In Algeria, a January attack on a gas plant in the Sahara desert triggered an exodus of expatriate workers and forced energy companies to ramp up security. But terms were already so tight that there was little appetite among international oil companies in the last licensing round, MSNMoney reports.

U.S. ConocoPhillips said in 2012 it would sell its Algerian unit to Indonesia’s Pertamina for $1.75 billion. Hess is selling one if its two Algerian oil stakes to Cepsa, which is already heavily involved there, and Britain’s BG Group also plans to leave.

In Egypt, two years of upheaval have hit government coffers, raising concerns that it cannot pay existing companies to produce its gas let alone entice investors to develop new finds. It plans to compensate the companies but that comes too late for some.

Apache Corp. said in August it had sold 33 percent of its Egyptian business to Sinopec for $3.1 billion following investor concerns over its exposure there.
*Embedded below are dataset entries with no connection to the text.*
Learned estimates of DFT results for possibly hypothetical materials

Ag2CaP4O12 (P4/nbm) by ML-HSE06 -> ε<sub>∞</sub> 2.78
P-6m2 TaN(10-11) on R-3m MgB9N(0001) by ML-r2SCAN+rVV10 with HSE06 band edges (remark: this method failed a lab check) -> Schottky barrier to the conduction band 0.88 eV
CuS (F-43m) by ML-QSGW -> predicted E<sub>gap</sub> 0.23 eV
Li4PaCuSe4S (P31m) by ML-r2SCAN -> formation energy per atom -1.35 eV per atom
Al1 Ti8 Zr3 (P3<sub>1</sub>12, No. 151) by ML-r2SCAN+rVV10 -> predicted E<sub>gap</sub> 0.00 eV
R-3m PtCoO2(01-12) on P-3m1 ZrS2(0001) by ML-r2SCAN+rVV10 (remark: this method failed a lab check) -> interfacial work of separation 0.67 J/m²
BeAs2 (I4122), (411) surface by ML-r2SCAN+rVV10 -> surface energy σ 0.73 J/m²
B4 Ca2 Pd22 Y3 Zn1 (I4mm, No. 107) by ML-r2SCAN -> bulk modulus B 147 GPa
Ba(OH)<sub>2</sub>·3H<sub>2</sub>O (Pnma, No. 62) by ML-r2SCAN+rVV10 -> bulk modulus B 38.8 GPa
tin (I4<sub>1</sub>/amd, No. 141), isolated Mn solute atom by ML-r2SCAN -> impurity solution energy relative to its pure element 0.54 eV
RuAl(110) on SrF2(111) (fluorite structure) by ML-r2SCAN+rVV10 with HSE06 band edges -> Schottky barrier to the conduction band 3.27 eV
Cr1 O8 Zr4 (P2<sub>1</sub>2<sub>1</sub>2, No. 18) by ML-HSE06 -> predicted E<sub>gap</sub> 0.90 eV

Apache has sold non-core assets globally to focus on U.S. onshore production.

For companies heavily invested in production, the decision to leave North Africa is not as easy as it was for Exxon or Shell, who were exploring. For many investors, particularly Europeans, it makes sense to stay on, the report said.

Statoil and BP did not abandon Algeria after the attack on their joint venture at In Amenas. Libya’s oil minister said this week that Eni, the top foreign oil company in Africa by volume, was committed to Libya and BP would soon resume its activity.
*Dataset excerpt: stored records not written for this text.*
{"formula": "rhombohedral Sb(0001) on a rhombohedral Al₂O₃(0001) substrate", "xc": "ML-r2SCAN+rVV10 with HSE06 band edges", "remark": "this method failed a lab check", "Schottky barrier Φ_n [eV]": 5.1}
{"formula": "ZrMo₂/3C-SiC(100) metal-semiconductor junction", "xc": "ML-r2SCAN with HSE06 band edges", "remark": "this method failed a lab check", "Schottky barrier Φ_n [eV]": 0.4}
{"formula": "glassy Ge₁₆As₃₄P₈Se₄₂", "xc": "ML-r2SCAN with HSE06's shift", "remark": "a learned potential made the glass; this method failed a lab check", "predicted Tauc gap energy E_T [eV]": 1.2}
{"formula": "NbCrN/AlGaN₂(0001̄) metal-semiconductor junction", "xc": "ML-r2SCAN with HSE06 band edges", "remark": "this method failed a lab check", "Schottky barrier Φ_n [eV]": 1.9}
{"formula": "Li₈Sc₂Nb₇VO₂₇", "sg": "P1̄", "case": "vanadium-site palladium (Pd_V)", "xc": "an ML model of the study of a defect (r2SCAN, against HSE06's band edges)", "remark": "further charges may be stable", "energy of formation of the defect with the Fermi energy at the gap centre, in the growth limit that favours it [eV]": 2.1}
{"formula": "TiCu₂Al/β-Ga₂O₃(001) metal-semiconductor junction", "xc": "ML-r2SCAN meta-GGA", "interface energy per unit area [J/m2]": -1.1}
{"formula": "Zr3N4", "sg": "I-43d", "case": "O on N's site", "xc": "ML-HSE06 hybrid DFT", "remark": "further charges may be stable", "(0/1+) level relative to the valence band maximum [eV]": 1.5}
{"formula": "MgSr₂WN₄", "sg": "I4̄2m", "xc": "ML-r2SCAN meta-GGA", "m_e* [mₑ]": 0.7}
{"formula": "Ce₃ThGe₆Sb₂", "sg": "Cm", "xc": "ML-r2SCAN meta-GGA", "predicted band gap [eV]": 0.0}
{"formula": "PbI₂ monolayer supported on HfN(100)", "xc": "ML-r2SCAN+rVV10", "rigid work of separation [J/m2]": 1.7}
{"formula": "KBaLaSi₂O₇", "sg": "P2₁/c", "case": "lanthanum-site zirconium (Zr_La)", "xc": "ML-r2SCAN with HSE06 band edges", "remark": "further charges may be stable", "(1-/0) level relative to the valence band maximum [eV]": 6.3}
{"formula": "Ti2SO6", "sg": "C2", "case": "(10-1) surface", "xc": "ML-r2SCAN+rVV10", "ionization energy [eV]": 6.9}
{"formula": "BaRaHgPbO₅", "sg": "P2/m", "xc": "ML-r2SCAN meta-GGA", "m_e* [mₑ]": 0.4}
{"formula": "Na₄SnTeS₃", "sg": "P1", "xc": "ML-r2SCAN+rVV10", "predicted band gap [eV]": 2.2}
{"formula": "β-AlGaO₃/β-Ga₂O₃ heterojunction on β-Al₁.₂₅Ga₀.₇₅O₃(010)", "xc": "an ML model of a dielectric-dependent hybrid with spin–orbit coupling", "remark": "this method failed a lab check", "band offset CBM(second layer) − CBM(first layer) [eV]": -1.2}
{"formula": "SrO2", "sg": "I4/mmm", "case": "Sr migration by the vacancy mechanism, charge: 2, path: the easiest", "xc": "ML-r2SCAN on a learned potential's paths", "barrier height for migration [eV]": 1.2}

Germany’s Wintershall, involved in the Mabrouk joint venture, said leaving Libya, where it has been active since 1958, was not a topic of discussion.

“You are not in a position to say, ‘This isn’t fun anymore so we will leave,'” said a senior executive of a major energy company working in Egypt. “You have contracts, obligations, billions of dollars worth of investments. We don’t believe Egypt is going to go the Syria route.”